If a custom component violates either condition, the algorithm continues to iterate but the convergence guarantee is forfeited. SpectralThreeTerm and MPRPL both satisfy the direction conditions (proved in their respective source papers). The built-in line searches all satisfy the $\gamma_k$ condition on any region where $F$ is bounded away from zero.
Convergence ≠ convergence rate
Satisfying the theorem's premises buys eventual convergence — not a rate. A theoretically valid direction may still be orders of magnitude slower than another on a given problem.
A representative comparison on the two Dai et al. 2015 problems at $n = 1000$, tolerance $10^{-6}$, maxiters $5000$:
| Problem | Jacobian at solution | SpectralThreeTerm iters | MPRPL iters |
|---|---|---|---|
| Dai P2: $F_i(x) = x_i - \sin(x_i)$ | $\mathrm{diag}(1 - \cos x_i) \to 0$ as $x \to 0$ | 9–22 | stalls at 5000, residual ~5e-5 |
| Dai P4: $F(x) = Ax + (e^x - 1)$ | $A + I$ (well-conditioned) | 29–136 | 60–235 ✓ |
On the well-conditioned Dai P4, MPRPL converges — 2–3× slower than SpectralThreeTerm but in the same iteration scale. On Dai P2 the Jacobian vanishes at the solution, and MPRPL becomes effectively sublinear ($\|F_k\| \sim 1/\sqrt{k}$). SpectralThreeTerm survives because its spectral coefficient $\vartheta_k^I = s^\top y / y^\top y$ adapts to local curvature; MPRPL has no such adaptation and reduces to a fixed-point iteration on this problem class.
This is consistent with the literature. Dai 2015's reported "MPRPL takes ~12 iterations on Dai P2 at $n = 1000$" uses an atol + rtol formula that terminates at residual $\sim 3 \times 10^{-4}$, well above MPRPL's accuracy ceiling on a degenerate-Jacobian problem. A tolerance of $10^{-6}$ is two orders of magnitude tighter than the regime in which MPRPL was originally validated.

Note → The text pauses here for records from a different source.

Estimated by a model fitted to DFT

Y (0001) on a NbN (001) substrate by surrogate r2SCAN+rVV10 (remark: this method has passed no lab check, and failed one on pairs that react) → work of separation 2.68 J m-2
cubic Pd16S7 (110) on MAX-phase V2GaC (0001) by surrogate r2SCAN+rVV10 → work of separation 4.36 J m-2
orthorhombic Rh2S3 (010) on rock-salt KI (110) by surrogate r2SCAN+rVV10 → work of separation 0.37 J m-2
cubic ScB12 (110) on orthorhombic Ni2Ge (001) by surrogate r2SCAN+rVV10 → work of separation 4.4 J m-2
tetragonal Zr3Te (110) on tetragonal Ga2AsP (112) [zincblende (110)] by surrogate r2SCAN+rVV10 (remark: this method failed a lab check: work of separation) → work of separation 3.38 J m-2
C15 YNi2 (110) on rhombohedral PtTe (0001) by surrogate r2SCAN+rVV10 → work of separation 2.17 J m-2
MoSi2-type TaNi2 (110) on TaN (10-10) [P-62m] by surrogate r2SCAN+rVV10 → work of separation 4.1 J m-2
rhombohedral As (0001) on tetragonal ZnF2 (110) by surrogate r2SCAN+rVV10 (remark: this method failed a lab check: work of separation) → work of separation 0.35 J m-2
Machine-learning estimates, not calculations

Formula  Symmetry  System  Functional  Result
wurtzite GaN  P63mc  nearest-neighbour pair of N at an interstitial site and the Li_Ga substitutional defect  ML-estimated HSE06  energy released by the reaction Li_Ga(-1) + N_i(+1) → Li_Ga–N_i(0) 2.67 eV
fluorite CaF2  -  F vacancy beside O at a F site  surrogate HSE06  binding energy when E_F lies at the conduction band's bottom -0.55 eV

Machine-learning estimates, not calculations

1. film of YAg(100) (Pm-3m) on LaCu2(10-11) (P6/mmm): ML-estimated r2SCAN+rVV10 work of separation 2.07 J/m²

Surrogate-model predictions

Lu on In's site next to Mg on In's site in bixbyite In2O3 [Ia-3] was studied in ML-DFT-HSE06, where its E_bind for (Lu_In–Mg_In)[+] formed from Lu_In[0] + Mg_In[+] (isolated defects minus complex) equals 0.2 eV.
Within estimated DFT-HSE06, a complex of a tantalum substitutional on scandium and an interstitial chlorine atom in cubic scandium(III) oxide is found to have an E_bind for neutral defects (isolated defects minus complex) of 1.72 eV.
A complex of an interstitial copper atom and an interstitial iron atom in diamond (carbon) was studied in ML-estimated DFT-HSE06, where its E_bind for (Cu_i–Fe_i)[-] formed from Cu_i[-] + Fe_i[0] (isolated defects minus complex) equals 1.94 eV.
Within surrogate DFT-HSE06, a complex of an interstitial potassium atom and an interstitial sodium atom in hexagonal lanthanum(III) oxide [P-3m1] is found to have an E_bind for E_F at the CBM (isolated defects minus complex) of 0.1 eV.
A complex of a carbon substitutional on oxygen and a vacancy on the zirconium sublattice in monoclinic zirconium oxide was studied in estimated DFT-HSE06, where its E_bind for (C_O–V_Zr)[2-] formed from C_O[2+] + V_Zr[4-] (isolated defects minus complex) equals 3.85 eV.
Within surrogate DFT-r2SCAN, Cr migration by the interstitial mechanism in HfO2 [P21/c] (monoclinic, charge +1) is found to have a migration barrier of 2.9 eV.
Within ML-estimated DFT-HSE06, a complex of a silicon substitutional on phosphorus and an interstitial nickel atom in indium(III) phosphide (remark: shallow levels aren't counted) is found to have an acceptor level (0/-) above E_v of 0.8 eV.
Within estimated DFT-HSE06, a complex of an aluminum substitutional on germanium and a carbon substitutional on germanium in argutite (germanium oxide) is found to have an E_bind for E_F at the VBM (isolated defects minus complex) of 0.75 eV.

The same NHSCG direction (Abubakar 2022, a PRP-style hybrid) exhibits identical sublinear behavior on Dai P2: 1000 iterations to reach residual $\sim 3 \times 10^{-4}$, falling short of the paper's $10^{-5}$ tolerance. Switching to a strongly monotone problem (Abubakar Table 1 P6, tridiagonal exponential) reduces the iteration count to 17.
Takeaway: validate any custom direction on a panel of problem classes — at least one well-conditioned, one ill-conditioned, and one with a degenerate Jacobian at the solution — before deploying it in production.